Ghana: When the shadow of debt looms over energy progress

In recent months, Ghana has faced tensions in energy supply. At the end of May 2025, the arrival of a cargo carrying 450,000 barrels of light fuel oil imported from Nigeria helped the country avoid a major electricity shortage. Today, the situation has returned to normal, with supply considered stable and even a surplus exported to some neighboring countries.

However, behind this relative stability lies a structural crisis: the energy sector debt. According to official data, it amounts to around 80 billion cedis (USD 5.6 billion). This debt, described by authorities themselves as “unsustainable,” represents a heavy burden on public finances.

The main challenge comes from the Electricity Company of Ghana (ECG), whose arrears exceed 60 billion cedis (USD 4.2 billion). A large part of this stems from contracts signed with independent power producers (IPPs). These agreements include so-called take-or-pay clauses, which require the state to pay for generation capacity even when it is not used. In October 2024, this situation forced the temporary shutdown of the Sunon Asogli thermal plant (560 MW) after a USD 259 million debt went unpaid.

To reduce arrears, Ghana’s Parliament adopted in June 2025 a 1 cedi per liter increase on petroleum products, expected to generate about 5.7 billion cedis annually. Despite this effort, the Ministry of Finance estimates nearly USD 3.7 billion will be needed to clear existing debts, while total sector liabilities already reached USD 3.1 billion at the end of March 2025. Without deep reforms, the cumulative deficit could exceed USD 9 billion as early as next year.

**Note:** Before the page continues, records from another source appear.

Relaxed surfaces of Si6Hf3NbAs2 (P-1)

Miller indices refer to the conventional cell with roughly a = 5.1 Å, b = 5.1 Å, c = 15.5 Å, alpha = 85.3°, beta = 85.3°, gamma = 89.8°. A slab's termination, or an adsorbate's site, needn't be the most stable one. Unless it was free, the lattice is the bulk crystal's, which may come from another functional.

A (001) slab (4 As, 6 Hf, 2 Nb and 12 Si atoms), relaxed in r2SCAN:
24
Lattice="5.0855 0 0 -0.001 5.0931 0 0 0 28.5815" pbc="T T F"
As 3.092 0.631 7.589
As 0.549 3.177 7.588
Hf 0.549 0.631 8.441
Nb 3.091 3.177 8.64
Si 1.821 1.906 10.606
Si 4.361 1.905 10.603
Si 1.821 4.449 10.602
Si 4.362 4.45 10.603
Hf 3.091 0.631 12.728
Hf 0.548 3.178 12.728
Si 0.546 0.63 13.519
Si 3.093 3.18 13.502
Si 1.821 1.907 15.062
Si 4.36 4.45 15.079
Hf 4.362 1.905 15.854
Hf 1.819 4.452 15.853
Si 0.546 0.63 17.976
Si 3.092 0.631 17.979
Si 0.546 3.181 17.979
Si 3.09 3.179 17.978
Nb 4.361 4.452 19.942
Hf 1.818 1.905 20.141
As 4.361 1.905 20.993
As 1.817 4.452 20.993

A (001) slab with H added as an adsorbate (4 As, 1 H, 6 Hf, 2 Nb and 12 Si atoms), relaxed in r2SCAN with the first 16 atoms held:
25
Lattice="5.0855 0 0 -0.001 5.0931 0 0 0 28.5815" pbc="T T F"
As 3.092 0.631 6.339
As 0.549 3.177 6.338
Hf 0.549 0.631 7.191
Nb 3.091 3.177 7.39
Si 1.821 1.906 9.356
Si 4.361 1.905 9.353
Si 1.821 4.449 9.352
Si 4.362 4.45 9.353
Hf 3.091 0.631 11.478
Hf 0.548 3.178 11.478
Si 0.546 0.63 12.269
Si 3.093 3.18 12.252
Si 1.821 1.907 13.812
Si 4.36 4.45 13.829
Hf 4.362 1.905 14.604
Hf 1.819 4.452 14.603
Si 0.542 0.63 16.734
Si 3.096 0.632 16.733
Si 0.542 3.181 16.732
Si 3.096 3.18 16.733
Nb 4.361 4.451 18.715
Hf 1.82 1.906 18.859
As 4.361 1.903 19.83
As 1.818 4.454 19.764
H 1.815 4.456 21.272

A (001) slab with OH added as an adsorbate (4 As, 1 H, 6 Hf, 2 Nb, 1 O and 12 Si atoms), relaxed in r2SCAN with the first 16 atoms held:
26
Lattice="5.0855 0 0 -0.001 5.0931 0 0 0 28.5815" pbc="T T F"
As 3.092 0.631 6.339
As 0.549 3.177 6.338
Hf 0.549 0.631 7.191
Nb 3.091 3.177 7.39
Si 1.821 1.906 9.356
Si 4.361 1.905 9.353
Si 1.821 4.449 9.352
Si 4.362 4.45 9.353
Hf 3.091 0.631 11.478
Hf 0.548 3.178 11.478
Si 0.546 0.63 12.269
Si 3.093 3.18 12.252
Si 1.821 1.907 13.812
Si 4.36 4.45 13.829
Hf 4.362 1.905 14.604
Hf 1.819 4.452 14.603
Si 0.544 0.63 16.73
Si 3.095 0.631 16.729
Si 0.545 3.179 16.73
Si 3.095 3.179 16.735
Nb 4.364 4.454 18.718
Hf 1.818 1.901 18.847
As 1.821 4.447 19.712
As 4.361 1.907 19.834
O 1.791 4.553 21.522
H 2.104 3.72 21.897

A (001) slab with OH added as an adsorbate (4 As, 1 H, 6 Hf, 2 Nb, 1 O and 12 Si atoms), relaxed in r2SCAN with the first 16 atoms held:
26
Lattice="5.0855 0 0 -0.001 5.0931 0 0 0 28.5815" pbc="T T F"
As 3.092 0.631 6.339
As 0.549 3.177 6.338
Hf 0.549 0.631 7.191
Nb 3.091 3.177 7.39
Si 1.821 1.906 9.356
Si 4.361 1.905 9.353
Si 1.821 4.449 9.352
Si 4.362 4.45 9.353
Hf 3.091 0.631 11.478
Hf 0.548 3.178 11.478
Si 0.546 0.63 12.269
Si 3.093 3.18 12.252
Si 1.821 1.907 13.812
Si 4.36 4.45 13.829
Hf 4.362 1.905 14.604
Hf 1.819 4.452 14.603
Si 0.544 0.64 16.72
Si 3.096 0.642 16.721
Si 0.552 3.177 16.743
Si 3.088 3.174 16.745
Nb 4.363 4.488 18.693
Hf 1.817 1.817 18.91
As 1.821 4.389 19.634
As 4.363 1.834 19.815
O 1.766 0.52 21.075
H 2.651 0.551 21.473

A (001) slab with OH added as an adsorbate (4 As, 1 H, 6 Hf, 2 Nb, 1 O and 12 Si atoms), relaxed in r2SCAN with the first 16 atoms held:
26
Lattice="5.0855 0 0 -0.001 5.0931 0 0 0 28.5815" pbc="T T F"
As 3.092 0.631 6.339
As 0.549 3.177 6.338
Hf 0.549 0.631 7.191
Nb 3.091 3.177 7.39
Si 1.821 1.906 9.356
Si 4.361 1.905 9.353
Si 1.821 4.449 9.352
Si 4.362 4.45 9.353
Hf 3.091 0.631 11.478
Hf 0.548 3.178 11.478
Si 0.546 0.63 12.269
Si 3.093 3.18 12.252
Si 1.821 1.907 13.812
Si 4.36 4.45 13.829
Hf 4.362 1.905 14.604
Hf 1.819 4.452 14.603
Si 0.554 0.653 16.727
Si 3.092 0.653 16.731
Si 0.543 3.185 16.753
Si 3.1 3.186 16.754
Nb 4.372 4.539 18.684
Hf 1.826 1.879 18.904
As 1.822 4.441 19.674
As 4.375 1.783 19.915
O 4.439 0.048 20.879
H 3.559 5.018 21.284

Relaxed structures: BiSb3Se3Te3

In BiSb3Se3Te3, every Bi atom was replaced by Sc or In. Each began in the structure of BiSb3Se3Te3, and the atoms and the lattice relaxed within its symmetry.

BiSb3Se3Te3 (R3m), relaxed in PBE+D3(BJ) (VASP):
{"group": "R3m", "cell": {"a": 4.176, "c": 57.939}, "sites": [["Bi", "3a", 0, 0, 0.7981], ["Sb", "3a", 0, 0, 0.2029], ["Sb", "3a", 0, 0, 0.3022], ["Sb", "3a", 0, 0, 0.697], ["Se", "3a", 0, 0, 0.3895], ["Se", "3a", 0, 0, 0.6097], ["Se", "3a", 0, 0, 0.9996], ["Te", "3a", 0, 0, 0.0996], ["Te", "3a", 0, 0, 0.5016], ["Te", "3a", 0, 0, 0.8998]]}

ScSb3Se3Te3 (R3m), relaxed in PBE+D3(BJ) (VASP):
{"group": "R3m", "cell": {"a": 4.097, "c": 57.8}, "sites": [["Sb", "3a", 0, 0, 0.3015], ["Sb", "3a", 0, 0, 0.6979], ["Sb", "3a", 0, 0, 0.7991], ["Sc", "3a", 0, 0, 0.2008], ["Se", "3a", 0, 0, 0.0007], ["Se", "3a", 0, 0, 0.3915], ["Se", "3a", 0, 0, 0.6089], ["Te", "3a", 0, 0, 0.1022], ["Te", "3a", 0, 0, 0.5027], ["Te", "3a", 0, 0, 0.8947]]}

InSb3Se3Te3 (R3m), relaxed in PBE+D3(BJ) (VASP):
{"group": "R3m", "cell": {"a": 4.157, "c": 56.962}, "sites": [["In", "3a", 0, 0, 0.798], ["Sb", "3a", 0, 0, 0.2011], ["Sb", "3a", 0, 0, 0.3019], ["Sb", "3a", 0, 0, 0.6983], ["Se", "3a", 0, 0, 0.3912], ["Se", "3a", 0, 0, 0.6085], ["Se", "3a", 0, 0, 0.9995], ["Te", "3a", 0, 0, 0.1038], ["Te", "3a", 0, 0, 0.4987], ["Te", "3a", 0, 0, 0.8987]]}

InSb3Se3Te3 (Cm), held on the lattice of BiSb3Se3Te3, relaxed in PBE+D3(BJ) (VASP):
{"group": "Cm", "cell": {"a": 7.226, "b": 4.177, "c": 19.472, "beta": 97.17}, "sites": [["In", "2a", 0.2986, 0.5, 0.3957], ["Sb", "2a", 0.1978, 0.5, 0.0932], ["Sb", "2a", 0.2011, 0, 0.603], ["Sb", "2a", 0.302, 0, 0.9062], ["Se", "2a", 0.1089, 0.5, 0.8274], ["Se", "2a", 0.3903, 0, 0.1703], ["Se", "2a", 0.4993, 0.5, 0.998], ["Te", "2a", 0.105, 0, 0.3148], ["Te", "2a", 0.3981, 0.5, 0.6942], ["Te", "2a", 0.499, 0, 0.4973]]}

Thus, even though Ghana currently has sufficient power generation and exports surplus electricity, the sector’s fragility remains. Energy debt stands as one of the country’s biggest economic challenges, with direct consequences on macroeconomic stability. According to the World Bank, growth is expected to slow to 3.9% in 2025, compared to 4.2% in 2024, partly due to this situation.